Stake Land

America is a lost nation. When an epidemic of vampirism strikes, humans find themselves on the run from vicious, feral beasts. Cities are tombs and survivors cling together in rural pockets, fearful of nightfall. When his family is slaughtered, young Martin (Connor Paolo) is taken under the wing of a grizzled, wayward hunter (Nick Damici) whose new prey are the undead.

Simply known as Mister, the vampire stalker takes Martin on a journey through the locked-down towns of America’s heartland, searching for a better place while taking down any bloodsuckers that cross their path. Along the way they recruit fellow travellers, including a nun (Kelly McGillis) who is caught in a crisis of faith when her followers turn into ravenous beasts. This ragtag family unit cautiously moves north, avoiding major thoroughfares that have been seized by The Brethren, a fundamentalist militia that interprets the plague as the Lord’s work.

Director Jim Mickle first grabbed the attention of horror film fans with his zombie-rat thriller Mulberry Street, in which Damici also starred and served as co-writer. They have teamed up again to deliver an even darker and bloodier shocker. Drawing on the post-apocalyptic frenzy described by Richard Matheson (author of the novel I Am Legend) and George Romero, Stake Land is a road movie with fangs, similar in its phantasmagoric journey to Gareth Edwards’s Monsters (also featured in this year’s Festival).

With indie horror director Larry Fessenden (The Last Winter) serving as producer, Stake Land excels in large part because of Fessenden’s choice to take bigger chances and make bolder choices in spite of budget limitations. Fessenden has been supportive of the new wave of indie American horror directors like Mickle, Ti West and J.T. Petty, who are making the most of their micro-budgets in ways that would stymie their Hollywood brethren.

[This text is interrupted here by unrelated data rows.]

Task: estimate the rMS-RPBEl result for CrFe$_{3}$V$_{4}$ [P4/mmm].
Answer: average DOS within approximately ±0.2 eV of the Fermi level 0.878 states/eV per atom, spin polarisation near the Fermi level 49.55 % and highest spin magnetic moment among all atomic sites 1.249 Bohr magnetons

Task: estimate the PBEsol result for BiSc$_{4}$Se$_{3}$ [Cmmm].
Answer: average DOS within approximately ±0.4 eV of the Fermi level 0.517 states/eV per atom and ΔE vs. I4/mmm order -31.13 meV/atom

Task: estimate the PBEsol result for Co$_{2}$RhTi [P4/mmm] (remark: without LO-TO splitting).
Answer: top zone-centre optical mode 270 cm^-1

Task: estimate the LDA result for Mg2SnSiAs4 [I-4] (+2% biaxial strain in the (100) plane).
Answer: orientationally averaged effective hole mass (harmonic average) 0.186 m₀, strain-induced change in total energy 4.328 meV/atom and average in-plane stress (tensile positive) 1.431 GPa

Task: estimate the r2SCAN result for CoF$_{6}$W [R$\bar{3}$].
Answer: formation energy per atom -2.5 eV per atom

Q: What does r2SCAN give for NaClF [I4/mmm] (-1.6% biaxial strain in the (110) plane)?
A: The volume per atom is 17 A^3/atom.

Task: estimate the mBEEF result for L12 FePt$_{3}$ (+0.8% uniaxial strain along [111]) (remark: not the ground state).
Answer: volume per atom 14 A^3/atom
As measured, unstrained FePt3 (Pm-3m) has a volume of 14.42 Å³/atom (diffraction).

Q: What does PBEsol give for Bi$_{2}$Li$_{2}$Th [P$\bar{3}$m1]?
A: The orientationally averaged effective hole mass (harmonic average) is 0.259 m₀.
originally adsorbate-free Si(100) with buckled dimer rows in p(2×2) order, with 5.1 HCl nm⁻² added by adsorption, 1.18 nm² cell by HSE06//r2SCAN+rVV10 (remark: a rebuilt layer, which a real surface needn't reach; r2SCAN+rVV10 missed its lab check on level shifts) → VBM position of the slab on the absolute vacuum scale -6.35 eV, CBM of the slab vs. vacuum -4.51 eV
a-Si<sub>3</sub>N<sub>4</sub> with 4.3 NH<sub>2</sub>/nm² and 4.3 NH/nm², inhibitor layer of methanesulfonic acid (bound by MeSO3H + NH2* → CH3SO3* + NH3), 1.16 nm² cell, 0.9 molecules per nm² by r2SCAN+rVV10 (remark: one patch of a glass that a learned potential made; the slab has a lower form) → highest occupied Kohn-Sham eigenvalue of the slab, measured from the vacuum level -4.77 eV, LUMO energy of the slab relative to the vacuum level -0.86 eV
amorphous SiO<sub>2</sub> with a surface OH density of 4.1 nm⁻², etch step (*O)3SiF + MeOH(g) → (*O)2SiF(OCH3) + *OH (MeOH breaking the Si-O back bond), at the Si that starts bonded to F at 1.58, O at 1.60, O at 1.61 and O at 1.63 Å, whose 1.63 Å bond breaks, 1.45 nm² cell by r2SCAN+rVV10 (remark: one patch of a glass that a learned potential made; one site of one small amorphous model; the reference surface relaxed to a lower form; the surface is metastable, as it has a lower form) → position of the slab's highest filled level prior to reaction, with the vacuum level set to zero -8.31 eV, E<sub>LUMO</sub> − E<sub>vac</sub> of the slab before reaction -2.09 eV, change Δp in the outward component of the cell's electric dipole moment from the starting surface to the activated complex 0.09 e Å
initially clean α-Al<sub>2</sub>O<sub>3</sub>(0001) slab in which 0.7 oxygen atoms per nm² have each been exchanged for 2 Br, 1.37 nm² cell by HSE06//r2SCAN+rVV10 → VBM position of the slab on the absolute vacuum scale -7.39 eV, CBM of the slab vs. vacuum -2.48 eV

The story of a live boy in a dead world, Stake Land is a bloodcurdling mix of honest scares and gripping action. [Synopsis courtesy of Toronto International Film Festival/Colin Geddes]

Dark Was the Night

Maiden Woods is a remote and quiet town of decent hard-working people, but something stirs in the dark woods surrounding this isolated community. After a logging company decimates an area of the forest, a rash of increasingly violent and unexplainable events transpires. Sheriff Paul Shields and his deputy struggle to confront their own personal demons while facing down a new breed of raw terror that is possibly older than humanity itself… And much, much hungrier.

Late Phases

Crescent Bay is not the ideal place to spend one’s golden years, especially since the once-idyllic retirement community has been beset by a series of deadly animal attacks from the ominous forest surrounding it. When grizzled war veteran Ambrose McKinley (Nick Damici) is forced into moving there by his yuppie son Will (Ethan Embry), the residents immediately take offense to Ambrose’s abrasive personality. But that take-no-prisoners attitude may be just what Ambrose needs to survive as it becomes clear that the attacks are being caused by creatures that are neither animal nor man, and that the tight-knit community of Crescent Bay is hiding something truly sinister in its midst… [Synopsis courtesy of SXSW]

Cold in July

How can a split-second decision change your life? While investigating noises in his house one balmy Texas night in 1989, Richard Dane puts a bullet in the brain of low-life burglar Freddy Russell. Although he’s hailed as a small-town hero, Dane soon finds himself fearing for his family’s safety when Freddy’s ex-con father, Ben, rolls into town, hell-bent on revenge.